Do You See What I See? Designing a Sensory Substitution Device to Access Non-Verbal Modes of Communication
M. Iftekhar Tanveer, A. S. M. Iftekhar Anam, Mohammed Yeasin, Majid Khan · 2013 · Proceedings of the 15th International ACM SIGACCESS Conference on Computers and Accessibility (Assets '13) · doi:10.1145/2513383.2513438
Summary
This paper presents iFEPS (improved Facial Expression Perception through Sound), a visual-to-auditory sensory substitution device that enables blind users to perceive their conversation partner's facial expressions through audio feedback. Research suggests that 80% of information in social communication is conveyed non-verbally through facial expressions, hand gestures, body pose, and proximity — all inaccessible to blind individuals. iFEPS uses a smartphone camera to capture the interlocutor's face, transmits frames to a server that extracts four facial features using a Constrained Local Model face tracker (tracking 64 landmark points): eyebrow height (BrowH), eye opening (EyeO), distance between lips (LipH), and distance between lip corners (LipCD). These features map to Facial Action Coding System (FACS) Action Units covering brow raising, squinting, blinking, mouth opening, smiling, and lip pursing.
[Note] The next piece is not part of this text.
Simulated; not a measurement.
{"formula": "Be2Sn2As3P", "space_group": "C2", "property": "point defect", "of": {"defect": "Al on Sn's site"}, "method": {"name": "HSE06 supercell at one k-point, with the atoms held where r²SCAN left them after a search in PBEsol, and corrected for its size", "program": "VASP 6.6.1, with our DFT code for the band gap and the permittivities, and pydefect 0.10.1 for the correction"}, "notes": ["Charges from +1 to −1 were calculated, in a supercell of 48 atoms whose images lie 10.4 Å apart. There, at one mean-value k-point, away from Γ, VASP relaxed eight defect structures with PBEsol, and then, with r²SCAN, the best at each charge that the defect held. A relaxation stops, often at its first step in the second functional, once it is predicted to gain under 4 meV more in the first or 8 meV in the second, and that gain is counted. One that runs out of steps may have up to 50 meV left. The size correction (after Kumagai and Oba) uses a static permittivity of 12.8 to 13.1 by axis.", "Only the nearest neighbours are listed, so longer bonds may be left out.", "A shallow level's depth isn't the hybrid's own, since the model takes its mass and permittivity from the study in r²SCAN."], "caution": "Some of these results are doubtful; see the notes after them.", "values": {"host_band_gap_eV": 1.36, "stable_charges": [0, -1], "transition_levels": [{"charges": "0/-1", "above_valence_band_eV": 0.03, "below_conduction_band_eV": 1.33, "kind": "shallow acceptor"}]}, "structure": {"cell": {"a": 12.473, "b": 5.562, "c": 5.561, "beta": 116.28}, "sites": [["Be", "4c", 0.1214, 0, 0.3804], ["Sn", "4c", 0.1241, 0.4876, 0.87], ["As", "2a", 0, 0.7955, 0], ["As", "4c", 0.2499, 0.7439, 0.6952], ["P", "2b", 0, 0.1954, 0.5]], "relaxed_in": "r²SCAN", "starting_structure": "a calculated one from the Open Quantum Materials Database"}, "ground_state": {"method": "r²SCAN", "program": "our DFT code", "energy_above_hull_meV_per_atom": 3, "magnetic_order": "none"}, "notes_on_the_results": {"notes": ["VASP then ran HSE06 on two of the defect's structures and on the perfect cell, with the atoms held. Those are the states that were stable in r²SCAN or might become so, and the hybrid hasn't tested any other charge. The valence-band top is the perfect cell's highest level, moved by r²SCAN's step from its k-point to the true top, and the gap of 1.4 eV is HSE06's by our DFT code. These values leave out spin–orbit coupling, which narrows the ground state's gap by 0.09 eV.", "As the Fermi level rises through the gap, the defect's charge goes from 0 to −1. (0/−1) is shallow: no deeper state of its hole was found, and a hydrogen-like model with a calculated band mass of 0.34 free-electron masses binds it by roughly 0.028 eV. No positive state was found to be stable in the gap.", "Counting from the valence-band top, the study from r²SCAN's energies, in the same gap, has (0/−1) shallow, about 0.028 eV from the valence-band top by a hydrogen-like model.", "At a charge of −1, it has 1 P at 2.39 Å and 3 As at 2.47 Å, where Sn had 1 P at 2.54 Å and 3 As at 2.61 Å.", "In HSE06 some of the charge is in a band at a charge of 0, so that state is left out.", "These further numbers aren't settled. A state at a charge of 0 isn't counted, since some of the charge is in a band. If it is counted, then by HSE06's own states, at 0 and −1, (0/−1) lies 0.01 eV inside the valence band. The energy of so spread a hole depends on the cell. At its one k-point, the perfect crystal's highest filled level lies 0.36 eV below the valence-band top, and the hole gains up to 0.13 eV by exchange with itself.", "The remaining notes are on the crystal's structure and ground state.", "At its size, the gap in r²SCAN is typically 20 to 40% too narrow, by our tests, and can be under half the real one."], "on_the_method": {"known_error": "Only two deep acceptors' levels were checked, which were 0.06 and 0.13 eV deeper than measured."}}, "run_times": {"this_property": ["Our DFT code, r²SCAN single point (8 atoms, 48 k-points): 5 s on 4 vCPUs (AMD EPYC 9R45).", "Our DFT code, HSE06 single point with band energies (8 atoms, 5×5×5 k-mesh, bands at 3 k-points): 2.9 min on 16 vCPUs (AMD EPYC).", "Our DFT code, r²SCAN single point with band energies (8 atoms, 135 k-points, bands at 4 k-points): 10 s on 4 vCPUs (Intel Xeon 6975P-C).", "Our DFT code, r²SCAN DFPT Γ-point phonons, permittivity and Born charges with their ground state (8 atoms, 128 k-points, 432-point k-mesh for the density and further k-points of its own for the field's response): 55 s on 16 vCPUs (AMD EPYC).", "pydefect, finite-size charge corrections, 9 runs: 2 to 3 s each on 4 vCPUs (AMD EPYC), summing to 20 s.", "Its runs, timed or not, include those on the perfect crystal, and the semilocal search for the defect's structures."]}}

The system detects "up" and "down" events in these features and provides audio feedback. Development followed two phases: an initial "in-lab" design using short tonal feedback (300ms tones at different pitches), followed by participatory design with three blind users from the Clovernook Center for the Blind in Memphis, TN, who formed a design team meeting weekly. Based on their feedback that tonal sounds were too cognitively demanding (reaching at most 85% accuracy), the system was redesigned to use speech feedback (e.g., "mouth open", "eyebrow up"), which approached 100% recognition accuracy.
Key findings
Evaluation with 14 participants (7 blind, 7 blindfolded sighted, ages 24-63) across three half-hour sessions per phase showed dramatic improvement from the tone-based to speech-based prototype. Phase 1 (tones) averaged 84.17% accuracy in identifying facial events; Phase 2 (speech) averaged 97.72% — a statistically significant improvement (p < 0.01 by both Welch's t-test and paired t-test). The speech feedback was universally easier to learn and distinguish, though it introduced a tradeoff: speech takes longer to dispatch than tones, which could suppress detection of rapid consecutive facial movements. Subjective evaluation by the 7 blind participants scored 4.02/5.0 overall, with high marks for learnability and ease of distinguishing feedback. However, participants raised significant social concerns: pointing a smartphone camera at someone's face during conversation felt awkward, tiring (from holding the phone), and could attract unwanted attention. Users suggested glasses-embedded cameras (like Google Glass) as a more discreet form factor. Other design lessons included: the system should work locally without Wi-Fi dependency; eye blinks were distracting non-informative events that should be filtered; and users wanted a wider range of non-verbal cues including head nods/shakes, gender, ethnicity, and identity information. An important design decision was to convey facial expressions rather than inferred emotions, since expression-to-emotion mapping varies culturally and contextually.
Relevance
This paper tackles a fundamental social accessibility challenge: blind people's inability to perceive the non-verbal communication that dominates face-to-face interaction. This affects everything from casual conversation to job interviews to romantic relationships. The participatory design process yielded critical insights — the shift from tonal to speech feedback based on blind users' feedback dramatically improved accuracy and illustrates why involving the target population in design is essential, not optional. The decision to focus on facial expressions rather than emotions is a thoughtful design choice that avoids the significant problems of automated emotion recognition (cultural bias, low accuracy, ethical concerns). For practitioners, the social acceptability findings are as important as the technical results: even a perfectly functioning system will fail if users are embarrassed to use it. This validates the growing focus on socially acceptable assistive technology design. The work anticipates modern AI-powered visual description tools like Be My Eyes and Seeing AI, while highlighting the specific challenge of real-time, continuous non-verbal communication access that static image descriptions cannot address.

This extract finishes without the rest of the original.